Text block:
___

Submitting, Inspecting and Cancelling PBS Jobs


About job scheduling systems

A "job" is essentially a set of commands to be executed on the compute nodes, together with a specification of the computational resources (number of nodes, number of processors per node, amount of RAM memory per node, execution time ecc.) to be reserved for their execution.

Job requests are submitted to a job scheduling system (e.g. PBS). The main purpose of the job scheduler is to dispatch jobs to compute nodes for execution, trying both to maximize and balance the utilization of the computational resources.

Once submitted, the job is appended to a "queue" in which it will be pending until there will be enough free resources to allow its execution. It is common for a cluster to provide different queues, each associated to a different subset of compute nodes, a different maximum execution time etc.


IMPORTANT NOTE

All calculations MUST be submitted as Jobs to the Portable Batch System (PBS) scheduling system, for their execution on the compute nodes.

Running interactively on the "head-nodes" is FORBIDDEN. It is also STRICTLY FORBIDDEN to run your computations on the compute nodes bypassing the job submission mechanism.


Brief introduction to PBS

Foreword: the following instructions have been written for BASH; however adapting them to CSH or TCSH is straightforward.

Remember that you can always access the online manuals using the command man. Also, we strongly suggest to read the PBS user manual, you can download it from the Altair website .

What is a PBS job and its basic commands

In this section we are going to submit our first PBS job. A PBS job is simply a shell script, possibly with some PBS directives. PBS directives look like shell comments, so the shell itself ignores them, but PBS picks them up and processes the job accordingly. A BASH scripts usually begins with #!/bin/bash, or if you prefer TCSH #!/bin/tcsh.

___

Required work:
According to the text on PBS jobs, for which shell were its instructions written?

Data provided:

___

Relaxed crystal structures

La7PBr12 (R-3), relaxed in r2SCAN+rVV10:
{"group": "R-3", "cell": {"a": 15.176, "c": 10.322}, "sites": [["La", "3a", 0, 0, 0], ["La", "18f", 0.0476, 0.1694, 0.3459], ["P", "3b", 0, 0, 0.5], ["Br", "18f", 0.0203, 0.5888, 0.1677], ["Br", "18f", 0.0515, 0.1847, 0.8407]]}

Ag5Cl7 (P-1), relaxed in r2SCAN+rVV10:
{"group": "P-1", "cell": {"a": 3.824, "b": 6.376, "c": 11.447, "alpha": 71.94, "beta": 79.01, "gamma": 80.02}, "sites": [["Ag", "1a", 0, 0, 0], ["Ag", "2i", 0.2095, 0.3782, 0.1785], ["Ag", "2i", 0.3142, 0.231, 0.5764], ["Cl", "1b", 0, 0, 0.5], ["Cl", "2i", 0.1833, 0.9543, 0.7857], ["Cl", "2i", 0.3644, 0.5054, 0.3602], ["Cl", "2i", 0.3474, 0.3205, 0.9431]]}

Ag5Cl7 (P-1), relaxed in r2SCAN+rVV10:
{"group": "P-1", "cell": {"a": 6.379, "b": 6.932, "c": 6.413, "alpha": 76.64, "beta": 101.61, "gamma": 85.8}, "sites": [["Ag", "1a", 0, 0, 0], ["Ag", "2i", 0.1533, 0.4283, 0.287], ["Ag", "2i", 0.7023, 0.1524, 0.424], ["Cl", "1h", 0.5, 0.5, 0.5], ["Cl", "2i", 0.3518, 0.0692, 0.2093], ["Cl", "2i", 0.2084, 0.6419, 0.9263], ["Cl", "2i", 0.0772, 0.2137, 0.6416]]}

Relaxed point defects in Ba3SnO5 (I4/mcm)

Each is one defect in a periodic cell, named by the atoms that it adds and removes. Nearby atoms may have rearranged, and its site needn't be the most stable one. Unless it was free, the lattice is the bulk crystal's, which may come from another functional.

Sn in place of one O atom (Ba24O39Sn9, charge +3, atomic moments summing to 0.8 μB), loosely relaxed in r2SCAN:
72
Lattice="-7.3191 -7.3191 0 7.3191 -7.3191 0 0 0 12.4074" pbc="T T T"
Ba -1.284 -12.247 0.092
Ba 1.36 -9.645 0.079
O 0.015 -7.27 0.081
Ba 2.418 -5.878 0.114
O 7.3 -7.332 0.303
O -2.803 -6.329 1.749
O -1.127 -2.789 1.702
O 1.061 -11.895 1.844
O -1.387 -10.117 1.833
O -4.774 -8.577 1.941
O 4.528 -6.032 1.935
O 2.971 -8.643 1.999
O 1.16 -4.662 2.125
Ba -0.387 -6.844 2.565
Ba -7.126 -7.127 2.94
Ba -3.62 -3.848 2.854
Ba -3.661 -10.973 3.141
Sn -0.072 -10.85 3.122
Sn -3.703 -7.445 3.11
Sn 4.015 -7.448 3.164
Sn -0.049 -3.477 3.159
Sn 1.431 -8.68 4.214
O 5.481 -8.236 4.156
O -4.656 -6.251 4.329
O -1.204 -4.648 4.272
O -0.883 -12.17 4.389
O -2.553 -8.393 4.365
O 0.979 -2.522 4.497
O 2.777 -6.937 4.637
O 2.654 -10.018 5.086
O 0.27 -7.777 5.695
O 3.625 -3.803 5.806
Ba -2.072 -6.27 6.125
Ba 1.459 -4.986 6.109
Ba 1.327 -12.399 6.193
Ba 5.045 -6.11 6.239
Ba -1.458 -9.932 6.255
Ba -4.933 -8.642 6.255
Ba -1.187 -2.216 6.264
O -7.187 -7.325 6.73
Ba 2.3 -8.565 7.139
O -4.24 -5.99 7.862
O -1.122 -4.721 7.926
O 0.915 -10.368 7.956
O 1.173 -2.805 8.023
O -2.584 -8.503 8.101
O 4.756 -8.297 8.183
O 2.646 -6.062 8.228
O -1.528 -12.047 8.325
Sn -3.623 -7.258 9.218
Sn -0.024 -3.763 9.236
Sn -0.159 -11.136 9.381
Sn 3.733 -7.167 9.441
Ba 3.521 -3.609 9.41
Ba -0.043 -0.093 9.351
Ba -3.687 -3.704 9.606
Ba -0.035 -7.332 9.845
O 2.481 -8.42 10.321
O 0.995 -12.301 10.44
O -4.878 -8.225 10.381
O -1.063 -2.616 10.455
O -2.538 -6.329 10.554
O 0.884 -4.84 10.595
O -0.824 -9.85 10.694
O 4.757 -6.369 10.847
O 3.551 -3.615 12.035
O 3.602 -11.02 12.159
Ba -1.383 -4.868 12.309
Ba -2.485 -8.718 12.377
Ba 5.006 -8.606 12.399
Ba -5.031 -6.077 12.371
Ba 1.237 -2.342 12.36
Relaxed structures: Si5C4Ge

In Si5C4Ge, every Si atom was replaced by Sn or Pb. Each began in the structure of Si5C4Ge, and the atoms and the lattice relaxed within its symmetry.

Sn5C4Ge (R3m), relaxed in rev-vdW-DF2 (VASP):
{"group": "R3m", "cell": {"a": 3.694, "c": 46.77}, "sites": [["C", "3a", 0, 0, 0.2024], ["C", "3a", 0, 0, 0.5978], ["C", "3a", 0, 0, 0.8069], ["C", "3a", 0, 0, 0.993], ["Ge", "3a", 0, 0, 0.4022], ["Sn", "3a", 0, 0, 0.04], ["Sn", "3a", 0, 0, 0.2496], ["Sn", "3a", 0, 0, 0.4589], ["Sn", "3a", 0, 0, 0.6448], ["Sn", "3a", 0, 0, 0.8544]]}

___

Answer area:
BASH